My husband called me from the road last month. He had just dropped his mother off at her home in Milan, Tennessee, and was headed back to our home in Chattanooga.

"I just passed the Laundromat where I sucked the stuff out of a hollow chair leg when I was 5," he said.

Coincidentally, I happened to be doing laundry when he called. I recoiled from the dryer and screamed. I could taste the cocktail of metal chair filings, lint and gritty shoe dirt he has so vividly described in the past. And then I remembered my own Laundromat moment, which unfolded not at a Laundromat but in my childhood bedroom. It was there that I decided, for reasons unknown, that I should suck on the plastic flowers on the corner of my desk. I was about 8 at the time, and I suppose I thought they might have flavors that matched their pastel hues. They did not. What they did have was a thick netting of human hair wrapped around their petals, much of which went slithering down my throat.

Besides having cringe-worthy conversations with my husband last month, I also worked on two pet portrait commissions for a woman in St. Joseph, Michigan, who, each time I texted her progress photos, responded with how disappointed she was. For a month she kept up a tirade of complaints and suggestions, until, miraculously, she decided they were ready to ship. When she received them she complained the edges of the canvas were not polished enough. When I sent an invoice, she said she could not open it; when I sent the invoice again, she said she still could not open it; and when I finally sent a screen shot of the invoice, she said I'd overcharged her.

When at last her check arrived in the mail, I'd already made two important New Year's decisions. One was to never paint again. The other was to throw away my old bras. I'm not sure if one had anything to do with the other. All I knew was that I wanted to dispense with what was no longer working for me, and at that moment, it was acrylics and underwire.

That evening I told my husband my plan to dispense with what was no longer working in my life. His eyes grew wide.

"I promise I'll try harder," he said.

He's safe, of course. You can't dispense with a guy who has a Laundromat chair-suck in his history, because no matter what shudder-inducing thing you yourself have done, even if it's mouthing a bouquet of plastic flowers laced with human hair, you'll always look like the smart one.

But there's plenty else I'd like to dispense with. War comes to mind. As does animal abuse, homelessness, bigotry and forest fires, to name just a few things. On a personal note, in addition to the old bras and the negative painting energy, I'd like to dispense with my insatiable Frito cravings and the perpetual ache in my left shoulder. I'd also like to never again hear the little dinger on my car that lets me know when a tire has lost a tiny gasp of air due to a micro degree of change in atmospheric temperature. This last is a special thorn.

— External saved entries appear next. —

Gd3In5 (Cmcm) by DFT-r2SCAN => magnetic moment 0.00 Bohr magnetons per atom
Cr4AlSiC2 (P-6m2) by DFT-r2SCAN => magnetic moment 0.00 Bohr magnetons per atom
FeON (I4/mmm) by DFT-r2SCAN => magnetic moment 0.00 Bohr magnetons per atom
Rb3U2NpO9 (P-3m1) by r²SCAN+U => magnetic moment 0.00 Bohr magnetons per atom
Fe3TeO8 (P2) by r²SCAN+U => magnetic moment 0.33 Bohr magnetons per atom
B2 TaRu (Pm-3m) by DFT-r2SCAN => magnetic moment 0.27 Bohr magnetons per atom
ZnNi2AsO6 (P1) by r²SCAN+U => magnetic moment 0.00 Bohr magnetons per atom
YScGe (I4/mmm) by DFT-r2SCAN => magnetic moment 0.29 Bohr magnetons per atom
Ni6GeS2 (I4mm) by DFT-r2SCAN => magnetic moment 0.02 Bohr magnetons per atom
Sr3Fe2PtO9 (P-3m1) by r²SCAN+U => magnetic moment 0.65 Bohr magnetons per atom
TiVSe3 (R-3) by DFT-r2SCAN => magnetic moment 0.00 Bohr magnetons per atom
RbAmPS4 (P21/m) by r²SCAN+rVV10 => magnetic moment 1.00 Bohr magnetons per atom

DFT results

MnP-type MoAs, ε_biax = +2% in the (001) plane
functional: PBEsol
volume: 16.2 Å3/atom

kesterite-type Cu2ZnSiS4
functional: WC
G_VRH: 35.49 GPa
aggregate Young's modulus Y (VRH): 94.80 GPa
elastic tensor component C11: 126.7 GPa
elastic tensor component C12: 80.62 GPa
elastic tensor component C13: 81.16 GPa

monoclinic Mg3Al2SiO8 (Cm), ε_biax = -0.5% in the (010) plane
functional: r2SCAN
longest center-to-vertex distance in the Mg coordination polyhedron: 2.028 Å
strain perpendicular to the (010) plane: 0.393 %

tetragonal CaPd2GeSi (P4/nmm)
functional: PBEsol
ΔE_f: -0.77 eV/atom

AuInSTe (R3m)
functional: rSCAN
volume: 29.4 Å3/atom

Au3Mg4 (I4/mmm), +3.6% biaxial strain in the (110) plane
functional: PBEsol+SOC
DOS within ~0.2 eV of E_F: 0.331 states/eV per atom

orthorhombic Zr2FeRh (Cmmm)
functional: BEEF-vdW
net magnetic moment μ: 0.20 μB/atom

trigonal In2CuAu3Sn3 (P3m1)
functional: PET-OMat-S (machine-learned potential)
volume: 23.6 Å3/atom

monoclinic FeCoPtNi (P2/m), ε_biax = -1% in the (100) plane
functional: PBEsol
net magnetic moment μ: 1.35 μB/atom
experiment: unstrained FeCoPtNi (alloy, Fm-3m): saturation moment per atom 1.452 μB (50 K, isothermal magnetization)

triclinic Fe10MnCo (P-1)
functional: r2SCAN
remark: doubtful: the run may have ended in a false, metastable or unconverged electronic or spin state
DOS within ~0.4 eV of E_F: 0.575 states/eV per atom
degree of spin polarisation around E_F: -20.75 %
highest spin moment of any atom: 2.813 Bohr magnetons

Mg3TiRh4 (P4/mmm), +1.2% uniaxial strain along [001]
functional: r2SCAN
DOS within ~0.2 eV of E_F: 0.363 states/eV per atom
axial stress under uniaxial loading (tensile positive): 1.781 GPa

tetragonal MgCu2TiS4 (I-4)
functional: LDA
remark: doubtful
conduction-band effective mass: 1.10 m₀

rhombohedral MgGeN2 (R-3m)
functional: r2SCAN
hole effective mass m_h* harmonically averaged over directions: 0.990 m₀

Zr4NiPt3Ge4 (Pm), -1.5% uniaxial strain along [010]
functional: PET-OMAD-S (machine-learned potential)
volume: 16.3 Å3/atom

monoclinic Co3Ag4Cu (P2/m)
functional: PBEsol+DMFT
largest screened d-shell local moment in the paramagnetic phase: 1.526 Bohr magnetons
maximum equal-time d-shell moment: 1.812 Bohr magnetons
quasiparticle mass renormalisation: 6.319

tetragonal TaVMoGa4 (I-4m2)
functional: LDA
remark: doubtful: it includes the strain energy of another functional's geometry
ΔE_f: -0.15 eV/atom

monoclinic CuCoP2O7 (C2), 16 GPa
functional: PBEsol
volume: 9.6 Å3/atom
experiment: CuCoP2O7 (P1) at ambient pressure: volume 10.79 Å³/atom (293 K, diffraction)

V7Ir (I4/mmm)
functional: HSE06
volume: 13.0 Å3/atom

AgMnS2 (R3m)
functional: PBEsol
volume: 16.1 Å3/atom

rhombohedral ordered SnSi2.5Ge0.5C3 (R3m), 5 GPa
functional: r2SCAN
volume: 12.8 Å3/atom

monoclinic C5FeO5 (C2/c), 2 GPa
functional: r²SCAN+D3(BJ)
calculated min. direct gap: 3.801 eV

orthorhombic VTiTaC3 (Imm2)
functional: MS2
DOS within ~0.2 eV of E_F: 0.372 states/eV per atom

cubic YAuCu4 (F-43m)
functional: r2SCAN
remark: without LO-TO splitting
highest phonon wavenumber at q = 0 (without LO–TO splitting): 279 cm-1

rhombohedral IrCu3Al3 (R3m)
functional: SevenNet-l3i5 (machine-learned potential)
G_VRH: 57.34 GPa
aggregate Young's modulus Y (VRH): 152.8 GPa
elastic tensor component C11: 236.5 GPa
elastic tensor component C12: 110.4 GPa
elastic tensor component C13: 104.1 GPa
elastic tensor component C33: 252.6 GPa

compound & symmetry & functional & volume [Å³/atom] \\
\hline
CdAl4As4S & Cm & PBEsol & 23 \\
ordered Hf0.25Zr0.75SeH2 & No. 160 & r2SCAN & 12 \\
Mg1 Pt8 & No. 139 & EAM (force field) & 15 \\
Cl6 Ta1 Tl2 & No. 164 & LDA & 24 \\
Au1 Cl6 Cu1 Rb2 & No. 139 & r2SCAN & 27 \\
Si8 Ta5 Ti3 & No. 8 & r2SCAN & 15 \\
Mg5 Mn1 Pt6 & No. 71 & PBEsol & 15 \\
C4 Mo1 Nb1 Ti2 & No. 166 & PBEsol & 10 \\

First-principles data

r2SCAN meta-GGA predicts that Ag₂Cd in P6̄2m, #189 (non-spin-polarized) has an average volume per atom of 18.3 Å^3/atom.
HSE06+D3 gives GdCl2 in R3m an average volume per atom of 25.0 Å^3/atom.
r2SCAN meta-GGA predicts that CsTl₄F₅ in C2/m, #12 has an average volume per atom of 22.8 Å^3/atom.
r2SCAN+rVV10 predicts that KLaO₂ in R3̄m, #166 has an average volume per atom of 18.3 Å^3/atom. Measurements on it find a volume of 18.49 Å³/atom (diffraction).
r2SCAN meta-GGA gives CaAlF5 in C2221 an average volume per atom of 12.4 Å^3/atom. In experiments on CaAlF5 (C2/c), the volume is 13.09 Å³/atom (diffraction).
DFT (PBE) gives Na₃Cd₂IrO₆ in C2/m, #12 an average volume per atom of 12.9 Å^3/atom. Experimentally, it has a volume of 12.34 Å³/atom (diffraction).
HSE06 hybrid DFT predicts that TlNbWO₆ in Ima2, #46 has an average volume per atom of 15.8 Å^3/atom.
r2SCAN+U+rVV10 predicts that LiTiCl3 in R32 has an average volume per atom of 20.4 Å^3/atom.
DFT (PBE) gives rhombohedral BaCeO₃ an average volume per atom of 17.4 Å^3/atom. As measured, BaCeO3 (R-3c) has a volume of 17.32 Å³/atom (diffraction).
r2SCAN meta-GGA gives Ti₃Fe₄Pd₂Ga₃ in P3̄m1, #164 an average volume per atom of 13.5 Å^3/atom.
r2SCAN meta-GGA predicts that Cs₂SrSn₄ in Cmcm, #63 has an average volume per atom of 49.2 Å^3/atom.
HSE06 hybrid DFT gives Fe₃AlO₆ in Pna2₁, #33 an average volume per atom of 10.2 Å^3/atom.
r2SCAN meta-GGA gives LuCo₄Ge₇ in P4̄3m, #215 an average volume per atom of 15.4 Å^3/atom.
BEEF-vdW gives Mn₂MoAl in Fm3̄m, #225 an average volume per atom of 12.8 Å^3/atom.
r2SCAN meta-GGA predicts that Zn₄MnSe₅ in Cm, #8 has an average volume per atom of 23.2 Å^3/atom.
r2SCAN meta-GGA predicts that NaCrSnO4 in Pm has an average volume per atom of 12.9 Å^3/atom.
r2SCAN+rVV10 predicts that Rb₄CuO₂Br₂ in Ibam, #72 has an average volume per atom of 28.7 Å^3/atom.
DFT (PBE) gives NaCrVF6 in P-31c an average volume per atom of 12.2 Å^3/atom.
DFT (PBE) predicts that Li₂SnF₆ in Immm, #71 has an average volume per atom of 16.8 Å^3/atom.
r2SCAN meta-GGA predicts that TiVN₂ in F4̄3m, #216 (non-spin-polarized) has an average volume per atom of 9.1 Å^3/atom.
r2SCAN+U predicts that CsNi₂F₆ in Fd3̄m, #227 has an average volume per atom of 14.6 Å^3/atom.
r2SCAN+rVV10 predicts that WO₃ in C2, #5 has an average volume per atom of 13.0 Å^3/atom. As measured, WO3 (P21/c) has a volume of 13.24 Å³/atom (diffraction).
r2SCAN meta-GGA gives Cs2Fe2O3Se in Pnc2 an average volume per atom of 22.5 Å^3/atom.
r2SCAN meta-GGA predicts that MgZn in Pm3̄m, #221 has an average volume per atom of 17.4 Å^3/atom.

Computed values

[transition-state theory on HSE06-D3(BJ)//r2SCAN+rVV10 with a CCSD(T) cluster correction] Si(111), with one H on each top Si atom, reaction Si-H* + AlCl3 → Si-AlCl2* + HCl (ligand exchange on a hydrogen-ended surface), 1.15 nm² cell (remark: not checked against measurements): log10 of the gas-surface reaction rate per available site (s⁻¹) at a reactant partial pressure of 1 Torr and 100 °C = -13.0, log10 of the gas-surface reaction rate per available site (s⁻¹) at a reactant partial pressure of 1 Torr and 200 °C = -9.8, log10 of the gas-surface reaction rate per available site (s⁻¹) at a reactant partial pressure of 1 Torr and 300 °C = -7.8, log10 of the gas-surface reaction rate per available site (s⁻¹) at a reactant partial pressure of 1 Torr and 400 °C = -6.3, common logarithm of the rate coefficient in s⁻¹ for reaction from the adsorbed state at T = 100 °C = -10.7, common logarithm of the rate coefficient in s⁻¹ for reaction from the adsorbed state at T = 200 °C = -5.8
[transition-state theory on ωB97M-V//r2SCAN+rVV10 with a CCSD(T) cluster correction] amorphous SiO2 with 4.1 OH/nm², reaction O-H* + Si(nPr)Cl3 → O-Si(nPr)Cl2* + HCl (first ligand exchange), 1.45 nm² cell (remark: r2SCAN+rVV10 missed its lab check on barriers; a higher saddle may lie on the way; one patch of a glass that a learned potential made): log10 of the rate in s⁻¹ per unoccupied site for gas-phase reactant at 1 Torr crossing the barrier at 100 °C = -9.5, log10 of the rate in s⁻¹ per unoccupied site for gas-phase reactant at 1 Torr crossing the barrier at 200 °C = -7.8, log10 of the rate in s⁻¹ per unoccupied site for gas-phase reactant at 1 Torr crossing the barrier at 300 °C = -6.6, log10 of the rate in s⁻¹ per unoccupied site for gas-phase reactant at 1 Torr crossing the barrier at 400 °C = -5.8, log10 of the rate coefficient in s⁻¹ for crossing the barrier out of the adsorbed state at 100 °C = -7.3, log10 of the rate coefficient in s⁻¹ for crossing the barrier out of the adsorbed state at 200 °C = -3.3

First-principles data

Calculations on orthorhombic CaSnO2 (space group No. 51) with SCAN yield a harmonic mean of the directional hole effective masses of 0.466 m0.
With SevenNet-l3i5 (machine-learned potential), we obtain for tetragonal CoFe2Pt (space group No. 123) (remark: not the ground state) an average volume per atom of 12 A^3/atom.
With SevenNet-l3i5 (machine-learned potential), we obtain for CSiO4 (space group Cmmm) (remark: without LO-TO splitting) a highest-frequency Γ mode without LO–TO splitting of 1782 cm-1.
Calculations on rhombohedral Ba2LaTaO6 (space group No. 148) with DFT-PBE yield a formation energy from the elements of -3.1 eV atom⁻¹.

And there's one more thing. I'd like to get rid of ingratitude. Globally would be nice, but I'll start with myself. Ingratitude is that frame of mind I've just dedicated several paragraphs to, whereby I focus on the things that plague and annoy me while giving no brain space to appreciating the things that comfort and please me.

Gratitude is a catchword that's become a cliché, but I find that each time I come across it in print, I give more time to it in practice. Bad things happen, and always will. But when I appreciate the truly tiny - a call from my husband to say sucking out a chair leg never ends well, for example, or the fact that the annoying car still runs - then I feel less like I'm swallowing the unpleasantness of life and more like I'm tasting the colors.